A lot of the pictures on the site are scans of actual film pictures that I took over the years before I purchased a digital camera (which I now use exclusively).

Back when I purchased the "abandonedrails.com" domain name, I wanted to put some material up immediately. I didn't have much in the way of digital pictures since I have not had my digital camera for a very long time. So I resorted to my meager collection of 3x5s (which were taken with my Nikon point-and-shoot), and proceeded to scan the pictures in with my flatbed scanner. Once scanned into digital format, I cropped the pictures appropriately and transferred them to the website.  Easy enough, right?

Well, as it happened, I had a lot of pictures on the site each taking up 1 MB (and more!) of disk space.
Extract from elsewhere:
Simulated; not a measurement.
{"formula": "SrYAuSe2S", "space_group": "Cmcm", "property": "effective masses", "method": {"name": "r²SCAN without spin–orbit coupling or phonons, as the bare bands' conductivity masses, averaged over each edge's carriers at 300 K", "program": "The DFT code and BoltzTraP2 26.3.1", "known_error": "In our tests against HSE06 with spin–orbit coupling, r²SCAN's mean masses were 8% off for the electrons of 12 semiconductors and 13% off for the holes of nine, which were mostly too light."}, "notes": ["A carrier's mass is the harmonic mean over directions.", "The distance to the next band is the least at one k-point, among the states within 0.1 eV of the edge.", "Spin–orbit coupling on its heavy atoms can change the masses markedly.", "The remaining notes are on the crystal's structure and ground state.", "The gap in r²SCAN is typically 20 to 30% too narrow, by our tests."], "structure": {"cell": {"a": 4.121, "b": 13.642, "c": 10.404}, "sites": [["Sr", "4c", 0, 0.2554, 0.25], ["Y", "4a", 0, 0, 0], ["Au", "4c", 0, 0.5279, 0.25], ["Se", "8f", 0, 0.3551, 0.5541], ["S", "4c", 0, 0.9169, 0.25]], "relaxed_in": "r²SCAN", "starting_structure": "a calculated one from the Open Quantum Materials Database"}, "values": {"electron_mass_mₑ": 0.37, "electron_masses_by_direction_mₑ": {"along a": 0.33, "along b": 0.35, "along c": 0.42}, "electron_density_of_states_mass_mₑ": 0.34, "effective_density_of_conduction_states_at_300_K_per_cm3": 5.1e+18, "conduction_bottom_at": "Γ", "distance_to_the_next_conduction_band_eV": 0.24, "hole_mass_mₑ": 0.59, "hole_masses_by_direction_mₑ": {"along a": 0.29, "along b": 1.1, "along c": 1.3}, "hole_density_of_states_mass_mₑ": 0.69, "effective_density_of_valence_states_at_300_K_per_cm3": 1.4e+19, "valence_top_at": "Γ", "distance_to_the_next_valence_band_eV": 0.08}, "ground_state": {"method": "r²SCAN", "program": "dft", "energy_above_hull_meV_per_atom": 73, "magnetic_order": "none"}, "run_times": {"this_property": ["r²SCAN single point with band energies (12 atoms, 48 k-points, bands at 42 k-points): 26 s on 4 vCPUs (AMD EPYC).", "r²SCAN single point with band energies, 5 runs (12 atoms, 48 k-points): from 13 s (bands at 129 k-points) to 27 s (bands at 320 k-points) on 16 vCPUs (AMD EPYC), summing to 94 s.", "BoltzTraP2, band interpolation and Boltzmann transport (12 atoms, 6 bands, 495 irreducible k-points): 14 s on 4 vCPUs (AMD EPYC).", "Together these used 28 vCPU-minutes."]}}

After further research, I discovered that a little number known as the DPI (dots per inch) of the picture was important, especially if the picture was to be used for electronic purposes. Turns out that computers can display pictures up to 75 DPI and no more. (If a picture has more than 75 DPI, the display immediately converts it down to 75 DPI.) That means that any picture more than 75 DPI was taking up more space on my website than needed.  And there were a lot of pictures scanned in at 200 DPI (and even a couple of 300).

So I've converted ALL my pictures down to 75 DPI (except those that were already); I have also resized all of them to a standard size, 800x600 (or 600x800 for portrait orientations). In taking measurements before and after, I estimate that I have reduced my used disk space by at least 80 MB!  Not only that, the pictures load and display MUCH faster now (as well they should, having been reduced in file size almost 250%).

Now the hard part is remembering to do this for subsequent photos I upload to my site.